# PROMPT
Count the lines below with the string "forming" in them. Only the number should be given.

##### EXTRACTED RECORDS

1. Sc3AlB2N6 (space group Cm): PET-MAD-S 1.6 (machine-learned potential) formation energy -1.27 eV/atom
2. lithium metaplumbate (space group Cmc2_1): DFT (PBE) (remark: doubtful: it includes the strain energy of another functional's geometry) formation energy -1.38 eV/atom
3. InBNSb (space group R3m): HSE06 hybrid DFT computed band gap 0.00 eV
4. In4N3Sb (space group P3m1): PET-OMat-S (machine-learned potential) formation energy 0.12 eV/atom
5. TaNb3N4 (space group Pmm2), (001) in-plane biaxial strain of -1%: DFT (PBE) lattice constant a 2.950 Å, lattice constant b 5.525 Å, lattice constant c 5.195 Å, density 10.11 g/cm³, mean distance to the nearest neighbour 2.199 Å, shortest distance from Nb to its first shell of neighbours 2.197 Å
6. MoPt (space group P4/mmm): WC density of states within about 0.2 eV of the Fermi level 0.929 states/eV per atom, mean Fermi velocity 4.372 10⁵ m/s
7. CdMn3Te4 (space group P-3m1), under 3 GPa: optB86b-vdW largest spin moment on one atom 3.883 μB
8. cerussite (lead(II) carbonate), biaxially strained by +2% in the (001) plane, cell otherwise fixed: DFT (PBE) mean electron effective mass 0.68 m_e
9. Sc3TlB (space group Pm-3m), under 6 GPa: r2SCAN meta-GGA volume 19.2 Å³/atom; vs experiment: Sc3TlB (Pm-3m) at ambient pressure: volume 18.47 Å³/atom (diffraction)
10. Al2AsSb (space group P-4m2), -2% [100] uniaxial strain: GW (G₀W₀@PBEsol) computed band gap 1.16 eV
11. wurtzite InP (space group P63mc), at 1 GPa: DFT (PBE) lowest optical phonon at the zone centre (negative if imaginary) 53.03 cm⁻¹
12. CuGeSb2S5 (space group P3m1), (0001) in-plane biaxial strain of +0.5%: rev-vdW-DF2 strain normal to the (0001) plane -0.522 %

Computed values

Task: estimate the BEEF-vdW on rescaled rev-vdW-DF2 geometries result for a single substitutional Pt impurity in the surface plane of Ir(100) (remark: the same calculation in rev-vdW-DF2 missed its lab check on pure metals; the real surface reconstructs, unlike this one).
Answer: substitution energy of Pt for Ir relative to bulk Pt and bulk Ir -0.47 eV and segregation energy E_seg with respect to the same type of site at a depth of 3.8 Å (negative if this site is favoured) -0.67 eV

Task: estimate the rev-vdW-DF2 result for Ta_Mo in Mo₃Si(110) (Si-terminated, site depth 2.4 Å) (remark: this method missed its lab check on pure metals).
Answer: substitution energy of Ta for Mo relative to bulk Ta and bulk Mo -0.09 eV and segregation energy E_seg with respect to the same type of site at a depth of 4.1 Å (negative if this site is favoured) 0.08 eV

Task: estimate the rev-vdW-DF2 result for Sn substituting for one Al atom at a depth of 2.3 Å in Al-terminated θ-CuAl₂(001) (remark: this method missed its lab check on pure metals).
Answer: substitution energy referenced to solid α-Sn and solid Al 0.75 eV and segregation energy E_seg with respect to the same type of site at a depth of 4.7 Å (negative if this site is favoured) 0.04 eV

Task: estimate the BEEF-vdW on rescaled rev-vdW-DF2 geometries result for Cu(111) with one Cu atom 2.1 Å below the surface replaced by S (remark: the same calculation in rev-vdW-DF2 missed its lab check on pure metals).
Answer: substitution energy ΔE_sub (S reservoir: H₂S gas minus H₂, Cu reservoir: solid Cu) 0.67 eV and segregation energy E_seg with respect to the same type of site at a depth of 4.1 Å (negative if this site is favoured) -0.08 eV

Task: estimate the BEEF-vdW on rescaled rev-vdW-DF2 geometries result for Pd in place of one Al atom in the top plane of the Al/Ni-terminated NiAl(110) surface (remark: the same calculation in rev-vdW-DF2 missed its lab check on pure metals).
Answer: substitution energy of Pd for Al relative to bulk Pd and bulk Al 0.80 eV and segregation energy E_seg with respect to the same type of site at a depth of 4.2 Å (negative if this site is favoured) -0.07 eV

Task: estimate the BEEF-vdW on rescaled rev-vdW-DF2 geometries result for Zn in place of one Si atom 2.7 Å below the Si-terminated hexagonal MoSi2(10-11) surface (remark: the same calculation in rev-vdW-DF2 missed its lab check on pure metals).
Answer: substitution energy of Zn for Si relative to bulk Zn and bulk Si 0.96 eV and segregation energy E_seg with respect to the same type of site at a depth of 4.5 Å (negative if this site is favoured) -0.03 eV

Q: What does BEEF-vdW on rescaled rev-vdW-DF2 geometries give for Ge in place of one W atom 5.1 Å below the Si-terminated tetragonal WSi2(112) surface (remark: the same calculation in rev-vdW-DF2 missed its lab check on pure metals)?
A: The substitution energy of Ge for W relative to bulk Ge and bulk W is 4.11 eV.

Task: estimate the rev-vdW-DF2 result for Rh(100) with one Rh atom 1.8 Å below the surface replaced by F (remark: this method missed its lab check on pure metals; metastable, as the impurity lies over 1 eV lower away from the site).
Answer: energy to replace one rhodium atom with fluorine, referred to gaseous HF less half a molecule of H₂ and to solid rhodium 3.74 eV and segregation energy E_seg with respect to the same type of site at a depth of 3.7 Å (negative if this site is favoured) 0.08 eV

Q: What does r2SCAN+rVV10 on rescaled rev-vdW-DF2 geometries give for one Sb-for-Si substitution 1.9 Å deep in TaSi₂(101̄2) with Si termination (remark: the same calculation in rev-vdW-DF2 missed its lab check on pure metals)?
A: The ΔE for host + SbH₃(g) → host with Sb in place of one Si + 3/2 H₂(g) + Si(s) is 0.24 eV and the segregation energy E_seg with respect to the same type of site at a depth of 4.2 Å (negative if this site is favoured) is -0.11 eV.

Q: What does BEEF-vdW on rescaled rev-vdW-DF2 geometries give for a single substitutional S impurity in the surface plane of W(100) (optimized geometry has S off its nominal site) (remark: the same calculation in rev-vdW-DF2 missed its lab check on pure metals; metastable, as the impurity lies over 1 eV lower away from the site)?
A: The substitution energy ΔE_sub (S reservoir: H₂S gas minus H₂, W reservoir: solid W) is -1.84 eV and the segregation energy E_seg with respect to the same type of site at a depth of 4.6 Å (negative if this site is favoured) is -4.87 eV.

Q: What does rev-vdW-DF2 give for a substitutional F atom in the topmost atomic layer of the stepped Ru(101̄5) surface (optimized geometry has F off its nominal site) (remark: this method missed its lab check on pure metals)?
A: The energy to replace one ruthenium atom with fluorine, referred to gaseous HF less half a molecule of H₂ and to solid ruthenium is -0.32 eV and the segregation energy E_seg with respect to the same type of site at a depth of 3.9 Å (negative if this site is favoured) is -4.75 eV.

Task: estimate the BEEF-vdW on rescaled rev-vdW-DF2 geometries result for N in place of one Ta atom 4.0 Å below the Al-terminated Al3Ta(110) surface (N relaxes off the site) (remark: the same calculation in rev-vdW-DF2 missed its lab check on pure metals).
Answer: ΔE for host + NH₃(g) → host with N in place of one Ta + 3/2 H₂(g) + Ta(s) 2.33 eV

Task: estimate the BEEF-vdW on rescaled rev-vdW-DF2 geometries result for Cu_Nb in NbSi₂(101̄2) (Si-terminated, site depth 3.3 Å) (remark: the same calculation in rev-vdW-DF2 missed its lab check on pure metals).
Answer: substitution energy of Cu for Nb relative to bulk Cu and bulk Nb 2.79 eV and segregation energy E_seg with respect to the same type of site at a depth of 4.1 Å (negative if this site is favoured) -0.57 eV

Task: estimate the r2SCAN+rVV10 on rescaled rev-vdW-DF2 geometries result for the Ti_Co defect at a site 1.9 Å under the (0001) surface of ferromagnetically ordered Co (remark: the same calculation in rev-vdW-DF2 missed its lab check on pure metals).
Answer: reaction energy for substituting Ti for Co, consuming solid Ti and forming ferromagnetic solid Co -0.31 eV and segregation energy E_seg with respect to the same type of site at a depth of 4.0 Å (negative if this site is favoured) -0.05 eV

Task: estimate the rev-vdW-DF2 result for Cl substituting for one Co atom at a depth of 4.1 Å in Al/Co-terminated CoAl(110) (remark: this method missed its lab check on pure metals).
Answer: energy to replace cobalt with chlorine, using ferromagnetic solid cobalt and gas-phase HCl minus ½ H₂ as reservoirs 4.78 eV

Task: estimate the r2SCAN+rVV10 on rescaled rev-vdW-DF2 geometries result for O_Si in Ti₅Si₃(0001) (Si/Ti-terminated, site depth 5.1 Å) (optimized geometry has O off its nominal site) (remark: the same calculation in rev-vdW-DF2 missed its lab check on pure metals; the slab may have a lower magnetic state).
Answer: substitution energy ΔE_sub (O reservoir: H₂O gas minus H₂, Si reservoir: solid Si) 1.41 eV

Q: What does r2SCAN+rVV10 on rescaled rev-vdW-DF2 geometries give for C in place of one Co atom 0.7 Å below the Si-terminated CoSi2(111) surface (remark: the same calculation in rev-vdW-DF2 missed its lab check on pure metals; the thin clean slab is slightly more stable with its upper planes slid)?
A: The E_sub (C vs. CH₄(g) − 2 H₂(g), Co vs. FM solid Co) is 3.97 eV and the segregation energy E_seg with respect to the same type of site at a depth of 3.8 Å (negative if this site is favoured) is -0.33 eV.

Task: estimate the r2SCAN+rVV10 on rescaled rev-vdW-DF2 geometries result for O_Ru in RuAl(100) (Al-terminated, site depth 4.3 Å) (optimized geometry has O off its nominal site) (remark: the same calculation in rev-vdW-DF2 missed its lab check on pure metals).
Answer: substitution energy ΔE_sub (O reservoir: H₂O gas minus H₂, Ru reservoir: solid Ru) 2.33 eV

Q: What does r2SCAN+rVV10 on rescaled rev-vdW-DF2 geometries give for B in place of one Si atom in the top plane of the Si-terminated C49-TiSi2(021) surface (axes a < c < b) (remark: the same calculation in rev-vdW-DF2 missed its lab check on pure metals; the real surface would probably be partly covered by its own adatoms)?
A: The ΔE for host + BH₃(g) → host with B in place of one Si + 3/2 H₂(g) + Si(s) is 0.02 eV and the segregation energy E_seg with respect to the same type of site at a depth of 5.4 Å (negative if this site is favoured) is 0.58 eV.

Task: estimate the RPBE on rescaled rev-vdW-DF2 geometries result for W substituting for one Si atom at a depth of 3.3 Å in Ni/Si-terminated NiSi(010) (b < a < c setting) (remark: the same calculation in rev-vdW-DF2 missed its lab check on pure metals).
Answer: substitution energy of W for Si relative to bulk W and bulk Si 2.32 eV and segregation energy E_seg with respect to the same type of site at a depth of 5.0 Å (negative if this site is favoured) -0.81 eV

Q: What does r2SCAN+rVV10 on rescaled rev-vdW-DF2 geometries give for one Ga-for-Si substitution 4.6 Å deep in NiSi₂(111) with Si termination (remark: the same calculation in rev-vdW-DF2 missed its lab check on pure metals)?
A: The ΔE for host + GaH₃(g) → host with Ga in place of one Si + 3/2 H₂(g) + Si(s) is -1.86 eV.

Q: What does r2SCAN+rVV10 on rescaled rev-vdW-DF2 geometries give for Cu in place of one Co atom 4.3 Å below the Co/Si-terminated CoSi(100) surface (remark: the same calculation in rev-vdW-DF2 missed its lab check on pure metals; the slab may have a lower magnetic state; the clean slab may be magnetic)?
A: The reaction energy for substituting Cu for Co, consuming solid Cu and forming ferromagnetic solid Co is 1.12 eV.

Task: estimate the RPBE on rescaled rev-vdW-DF2 geometries result for Ni_Al in RhAl(110) (Al/Rh-terminated, site depth 4.3 Å) (remark: the same calculation in rev-vdW-DF2 missed its lab check on pure metals).
Answer: formation energy of substitutional Ni with respect to elemental solid Al and ferromagnetic bulk Ni 2.10 eV

Q: What does rev-vdW-DF2 give for Sb in place of one Si atom 5.6 Å below the Si-terminated ZrSi2(021) surface (axes c < a < b) (remark: this method missed its lab check on pure metals)?
A: The ΔE for host + SbH₃(g) → host with Sb in place of one Si + 3/2 H₂(g) + Si(s) is -0.22 eV.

##########

# ANSWER SPACE
2